Dog sniffs do have a history at the court. In the past, the justices have ruled that dog sniffs do not constitute a search. But those decisions involved cars that had been stopped for other reasons and luggage in public places, not homes.
"The entire history of the Fourth Amendment really is based on the fact that the home is different," says Jardines' lawyer, Howard Blumberg. "It goes all the way back to the early 1600s and the saying that a man's home is his castle."
Indeed, in 2001 the Supreme Court, in a decision written by conservative Justice Antonin Scalia, ruled that police could not use heat-detection devices outside a home to detect marijuana grow lights inside. Not only does the device violate the home dweller's expectation of privacy, said Scalia, but the technology could detect many other innocent details of the homeowner's life, like "the hour at which the lady of the house takes her bath."
Florida contends, however, that using drug-detection dogs is not analogous to technology because there is no constitutional right to possess contraband, and the state maintains that dogs trained to detect illegal drugs do not alert to other substances.
Miami-Dade retired narcotics detector canine Franky looks on during a demonstration in Miami.
Miami-Dade retired narcotics detector canine Franky looks on during a demonstration in Miami. Alan Diaz/AP
The police were doing nothing more than the postman or the trick-or-treater, says lawyer Gregory Garre, representing Florida. The police "did the same thing that millions of Americans will do on Halloween night, which is walk up to the front steps, knock on the door, and while they were there, they took in the air and the dog alerted to the smell of illegal narcotics."
Public defender Blumberg replies that the state's reasoning is pushing the envelope beyond the Constitution's ban on unwarranted searches. If a dog sniff at the front door is not deemed to be a search, he warns, the real-life consequences could be profound.
Police would be free "to walk up and down suburban neighborhoods, go up to each door, and see if the dog alerts to contraband." And they could do the same thing in apartment houses, checking out each apartment door "based on nothing, or on an anonymous tip, or because that's what they want to do that day."

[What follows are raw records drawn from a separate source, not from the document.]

We ran GW (G0W0@r2SCAN) on Ag$_{2}$GeSTe$_{2}$ (space group Cmc2$_{1}$, #36) and found that its calculated bandgap energy is 0.69 eV. When Co$_{4}$Si (space group I4/m, #87) is calculated with PBEsol+DMFT, the calculated bandgap energy is 0.00 eV. When MgPd$_{3}$Cu$_{2}$ (space group P$\bar{3}$m1, #164) is calculated with r²SCAN, the calculated bandgap energy is 0.00 eV. We ran HSE on ordered NbMo$_{2.5}$W$_{2.5}$ (space group P2/m, #10) (1 + 1 superlattice) and found that its calculated bandgap energy is 0.00 eV. We ran MN15 on PbSnTeSe (space group Pm, #6) (1 + 1 superlattice) and found that its calculated bandgap energy is 1.80 eV. When GeSc$_{2}$S$_{2}$Te$_{2}$ (space group Imm2, #44) is calculated with HSEsol, the calculated bandgap energy is 0.29 eV. When PZO (space group Amm2, #38) is calculated with HSE06@PBE, the calculated bandgap energy is 3.67 eV. We ran HSE on CsCl-type ruthenium monosilicide and found that its calculated bandgap energy is 0.00 eV. Measurements on RuSi (P213) find a band gap of 0.26 eV (electrical transport). When Ba$_{2}$Cd (space group I4/mmm, #139) is calculated with GGA-PBEsol, the calculated bandgap energy is 0.00 eV. When SrZrAs$_{2}$ (space group P6$_{3}$/mmc, #194) is calculated with HSE, the calculated bandgap energy is 0.00 eV. When LaMnGa (space group P4/nmm, #129) is calculated with MVS, the calculated bandgap energy is 0.00 eV. When RhAuIn$_{4}$ (space group P4/mmm, #123) is calculated with LDA, the calculated bandgap energy is 0.00 eV. When Cu3Au-type NbIr$_{3}$ is calculated with LAK, the calculated bandgap energy is 0.00 eV. When Ta$_{5}$Cu (space group P4/mmm, #123) is calculated with HSE, the calculated bandgap energy is 0.00 eV. When TiCo$_{2}$Cu (space group P4/mmm, #123) is calculated with LDA, the calculated bandgap energy is 0.00 eV. We ran HSE on Bi$_{2}$TaVO$_{8}$ (space group P2/c, #13) (2 + 2 superlattice) and found that its calculated bandgap energy is 3.90 eV. When Cu$_{2}$AlGaO$_{4}$ (space group P2/c, #13) (2 + 2 superlattice) is calculated with HSE, the calculated bandgap energy is 2.95 eV. Measurements on CuAl0.5Ga0.5O2 (alloy, R-3m) find a band gap of 2.84 eV (optical absorption). We ran SCAN+rVV10 on a sheet of PbAt2 (two layers, parallel, At over Pb) and found that its calculated bandgap energy is 2.04 eV. When ZnIn$_{2}$GeAs$_{4}$ (space group I$\bar{4}$2m, #121) is calculated with CAM-B3LYP, the calculated bandgap energy is 2.68 eV. We ran OFR2 on SrCaAu$_{2}$Bi$_{2}$ (space group P3m1, #156) (1 + 1 superlattice) and found that its calculated bandgap energy is 0.00 eV. We ran mTASK on herzenbergite (tin(II) sulfide) and found that its calculated bandgap energy is 1.58 eV. Experiment gives it a band gap of 1.1 eV (herzenbergite, indirect). When RhSbS (space group P2$_{1}$3, #198) is calculated with rev-vdW-DF2, the calculated bandgap energy is 0.94 eV. We ran MS-B86bl on TiPt$_{2}$Se$_{3}$S$_{3}$ (space group R3, #146) (1 + 1 superlattice) and found that its calculated bandgap energy is 1.12 eV. We ran HISS on CaLaCu$_{2}$Ge$_{4}$ (space group Amm2, #38) and found that its calculated bandgap energy is 0.00 eV. We ran optPBE-vdW on HfI2Cl (space group Ama2) and found that its calculated bandgap energy is 0.00 eV. When PdCd$_{2}$Cu$_{2}$Au$_{2}$ (space group Pm, #6) (2 + 2 superlattice) is calculated with TASK, the calculated bandgap energy is 0.00 eV. When SrPtSnSiGe (space group P4mm, #99) (2 + 2 superlattice) is calculated with HSEsol, the calculated bandgap energy is 0.00 eV. When RuPS (space group P21/c) is calculated with HSEsol, the calculated bandgap energy is 1.31 eV. We ran r²SCAN on Ta$_{2}$NiRh (space group Pmm2, #25) (3 + 3 superlattice) and found that its calculated bandgap energy is 0.00 eV. When Cs2Au2TeSe (space group C2/m) (2 + 2 superlattice) is calculated with DD-RSH-CAM, the calculated bandgap energy is 3.13 eV. When AgScS$_{2}$ (space group I$\bar{4}$2d, #122) is calculated with HSE, the calculated bandgap energy is 2.87 eV. When Ta$_{4}$VW (space group Pmmm, #47) (2 + 2 superlattice) is calculated with HSE, the calculated bandgap energy is 0.00 eV.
Computed values

## TaNbP$_{2}$ (C2, #5), neutral missing niobium atom (VNb) (site 2 of 2), 36-atom cell
r2SCAN+D3(BJ)-ATM results
theoretical ε(lowest unoccupied) − ε(highest occupied): 0.000 eV

## AgIn$_{3}$P$_{2}$Se$_{2}$ (P$\bar{4}$m2, #115)
PBEsol+D3(BJ) results
theoretical ε(lowest unoccupied) − ε(highest occupied): 0.000 eV

## In$_{3}$Al$_{3}$N$_{4}$P$_{2}$ (P1, #1)
rev-vdW-DF2 results
theoretical ε(lowest unoccupied) − ε(highest occupied): 0.000 eV

## W$_{3}$MoS$_{5}$Te$_{3}$ (Pm, #6), chlorine on the sulfur site (ClS) (site 4 of 5), 1 in 10
HSE12s results
theoretical ε(lowest unoccupied) − ε(highest occupied): 0.000 eV

## Ba3SrNb2O9 (P-3m1), Cs substituting for Ba (12-fold site), 1 in 9
HSE06 results
remark: doubtful: the k-mesh, or the interpolation on it, may be too coarse
theoretical ε(lowest unoccupied) − ε(highest occupied): 0.025 eV

## La$_{3}$NbO$_{7}$ (Cmcm, #63), iridium on the niobium site (IrNb), 1 in 4
PBE0 results
theoretical ε(lowest unoccupied) − ε(highest occupied): 2.094 eV
net spin magnetic moment per cell: 2 Bohr magnetons
max. atomic spin moment m$_{s}$: 1.046 Bohr magnetons

## La$_{8}$PtGe$_{5}$ (I$\bar{4}$, #82)
r2SCAN results
theoretical ε(lowest unoccupied) − ε(highest occupied): 0.000 eV

## 2H-tin disulfide (P$\bar{3}$m1, #164), calcium on the tin site (CaSn), 1 in 9
HSE06+D3(BJ) results
theoretical ε(lowest unoccupied) − ε(highest occupied): 0.000 eV

## Ni$_{5}$GaSe$_{2}$, isolated sheet
r2SCAN results
theoretical ε(lowest unoccupied) − ε(highest occupied): 0.000 eV

## HfSiS (P4/nmm, #129), neutral missing sulfur atom (VS), 24-atom cell
PBEsol results
theoretical ε(lowest unoccupied) − ε(highest occupied): 0.000 eV

## CaPd$_{3}$S$_{4}$ (Pm$\bar{3}$n, #223), phosphorus on the sulfur site (PS), 1 in 16
rev-vdW-DF2 results
remark: doubtful: the moment doesn't fit the electron count, so bands are partly filled on this k-mesh
theoretical ε(lowest unoccupied) − ε(highest occupied): 0.000 eV

## SrLa2ZrO6 (R3), V substituting for Zr, 1 in 4
r2SCAN results
theoretical ε(lowest unoccupied) − ε(highest occupied): 0.781 eV

## ScAuOSe (P2$_{1}$, #4), neutral missing oxygen atom (VO) (site 1 of 2), 32-atom cell
DD-RSH-CAM results
theoretical ε(lowest unoccupied) − ε(highest occupied): 1.374 eV

## In$_{5}$Ga$_{3}$Se$_{5}$S$_{3}$ (Cm, #8), cadmium on the indium site (CdIn) (site 3 of 5), 10% Cd
rev-vdW-DF2 results
theoretical ε(lowest unoccupied) − ε(highest occupied): 0.000 eV

## Ga$_{4}$SnSb$_{2}$Te (I$\bar{4}$2m, #121), bismuth on the tellurium site (BiTe), 1 in 4
BEEF-vdW results
theoretical ε(lowest unoccupied) − ε(highest occupied): 0.000 eV

## BaV$_{3}$O$_{8}$ (P2$_{1}$/m, #11), fluorine on the oxygen site (F$_{\mathrm{O}}$) (site 3 of 6), 1 in 32
HSE06 results
theoretical ε(lowest unoccupied) − ε(highest occupied): 2.449 eV
net spin magnetic moment per cell: 5 Bohr magnetons
max. atomic spin moment m$_{s}$: 0.772 Bohr magnetons

## Fr$_{2}$Ga$_{3}$ (Fmmm, #69), indium on the gallium site (InGa) (5-fold site), 1 in 18
HSE06 results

That's just not a realistic scenario, according to the state. "They have far too many things to do than to waste their time with that sort of indiscriminate searching," says Garre.
The dog sniff case leads inevitably back to the question of how much technology the government can use to determine what is going on inside the home. If a dog sniff is permissible, why not develop some new and cheaper technology that does the same thing — a detection device that could easily be used, going home to home or apartment to apartment?

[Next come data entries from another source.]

Calculations on AgCu₃Co₂Sn₂ (Amm2, No. 38) with MACE-MPA-0 (machine-learned potential) yield a minimum optical phonon frequency ω_min at the Γ point (imaginary modes negative) of 39.60 cm^-1.
Calculations on ordered Ge₀.₅Si₂.₅N₄ (I-4, No. 82) (ε_biax = +1% in the (110) plane) with r²SCAN yield an atomic volume of 10.0 Å³ per atom.
With GGA-PBEsol, we obtain for Al₂AsBi (R3m, No. 160) (in the unit cell of Al₂AsSb) a minimum optical phonon frequency ω_min at the Γ point (imaginary modes negative) of 38.39 cm^-1.
Calculations on Mg2ZnSTe2 (P3m1) with PET-OMat-S (machine-learned potential) yield a c44 of 11.97 GPa, a Poisson's ratio (Voigt–Reuss–Hill average) of 0.347, a polycrystalline P-wave velocity of 3.868 km s⁻¹, an isotropic aggregate V_S of 1.872 km s⁻¹ and a Debye temperature derived from elastic moduli of 203.2 K.
With MS2, we obtain for CeMg (Pm-3m) (+2.4% uniaxial strain along [001]) (remark: without LO-TO splitting) a top zone-centre optical mode of 228 cm^-1.
Calculations on W₂VN₃ (P-6, No. 174) with optB88-vdW (remark: doubtful: it includes the strain energy of another functional's geometry) yield a formation energy from the elements of -0.79 eV/atom.
With GGA-PBE, we obtain for B20 CoSi a Voigt–Reuss–Hill shear modulus of 117.0 GPa, a Hill Young's modulus E_H of 298.0 GPa, a c11 of 368.0 GPa, a c44 of 120.9 GPa, an isotropic aggregate V_S of 4.193 km s⁻¹ and a Debye temperature derived from elastic moduli of 627.6 K. As measured, CoSi (P213) has a C11 of 345.3 GPa (single crystal, 300 K), a C44 of 115.9 GPa (single crystal, 300 K) and a Debye temperature of 625 K (B20, from elastic constants).
With GGA-PBE, we obtain for CaCO₃ (Pnma, No. 62) a formation energy from the elements of -2.29 eV/atom. As measured, it has a formation enthalpy of -1207.1 kJ/mol, or -2.5022 eV/atom (aragonite).
With SCAN, we obtain for ordered Sn₀.₅Si₁.₅GeC (Amm2, No. 38) an atomic volume of 16.4 Å³ per atom.
Calculations on MoTiS₄ (P-3m1, No. 164) (ε_biax = -1.5% in the (0001) plane) with PBE+D3(BJ) (remark: doubtful: the average over energy may be far from the value at the Fermi level itself, and can even change the other way) yield a density of electronic states g(E) within roughly 0.4 eV on either side of the Fermi level of 0.192 states/eV per atom.
With PET-OMAD-S (machine-learned potential), we obtain for NbAgSi₂ (P4/nmm, No. 129) a Voigt–Reuss–Hill shear modulus of 67.09 GPa, a Hill Young's modulus E_H of 175.1 GPa, a c11 of 226.9 GPa, a c12 of 165.9 GPa, a c13 of 96.84 GPa and a c33 of 197.3 GPa.
Calculations on Zr2Fe (I4/mcm) (+1.12% shear strain between [001] and [110]) with r²SCAN yield a density of electronic states g(E) within roughly 0.2 eV on either side of the Fermi level of 0.870 states/eV per atom, a strain energy E_s of 0.196 meV atom⁻¹ and a shear stress of 0.294 GPa.
With PET-OMat-S (machine-learned potential), we obtain for Pd₃Nb₂S₈ (Pbam, No. 55) (remark: without LO-TO splitting) a top zone-centre optical mode of 378 cm^-1.
Calculations on Ca₄PBiO (I4mm, No. 107) (ε_biax = +1% in the (100) plane) with PET-MAD-S 1.6 (machine-learned potential) yield a minimum optical phonon frequency ω_min at the Γ point (imaginary modes negative) of 79.47 cm^-1.
With GGA-PBEsol, we obtain for MgCuZnO₃ (P3m1, No. 156) (in the unit cell of MgCdZnO₃) a theoretical band gap of 0.00 eV.
Calculations on PbSrTi₂O₆ (I-42m, No. 121) with GGA-PBE yield a minimum optical phonon frequency ω_min at the Γ point (imaginary modes negative) of -169.7 cm^-1.
Calculations on tetragonal SrRuO₃ (I4/mcm, No. 140) (ε_biax = -0.5% in the (001) plane) with GGA-PBEsol yield a strain along the (001) plane normal of 0.421 %.
With SevenNet-l3i5 (machine-learned potential), we obtain for RuCoAl₂ (P4/mmm, No. 123) a formation energy from the elements of -0.66 eV/atom.
With rev-vdW-DF2, we obtain for NbW₂ (P-3m1, No. 164) a density of electronic states g(E) within roughly 0.2 eV on either side of the Fermi level of 0.450 states/eV per atom and a mean Fermi velocity ⟨v_F⟩ of 8.271 10⁵ m/s.
Calculations on ordered PbSe₀.₅Te₀.₅ (P-4m2, No. 115) with PET-OMat-S (machine-learned potential) yield an atomic volume of 44.9 Å³ per atom.
With HSE06, we obtain for MnGeS₂ (C2/m, No. 12) (ε_biax = -1% in the (001) plane) a largest local spin magnetic moment μ_spin of 4.447 μB.
With GGA-PBE, we obtain for a 2D form of SnSc₂Se₄ a theoretical band gap of 0.44 eV.
Calculations on NaCl-type SnSb with PBE+D3(BJ) yield a density of electronic states g(E) within roughly 0.2 eV on either side of the Fermi level of 0.431 states/eV per atom and a mean Fermi velocity ⟨v_F⟩ of 13.66 10⁵ m/s.
Calculations on body-centered cubic Nb with vdW-DF-cx yield a bulk modulus K of 186 GPa. In experiments on it, the bulk modulus is 170 GPa (bcc).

Florida asserts that there is a fundamental difference between a dog and a technological device. "We recognize that there are limits to one's God-given senses," says Garre, "whereas with technology there is always the possibility, as we've seen, of advances that would be tantamount to X-raying houses."
Last year the Supreme Court balked at technology like that, requiring a warrant if police place a GPS tracking device on the car of a criminal suspect.
The question here, at rock bottom, is whether walking a drug-detection dog up to a house is more acceptable, involving, as it does, man's best friend.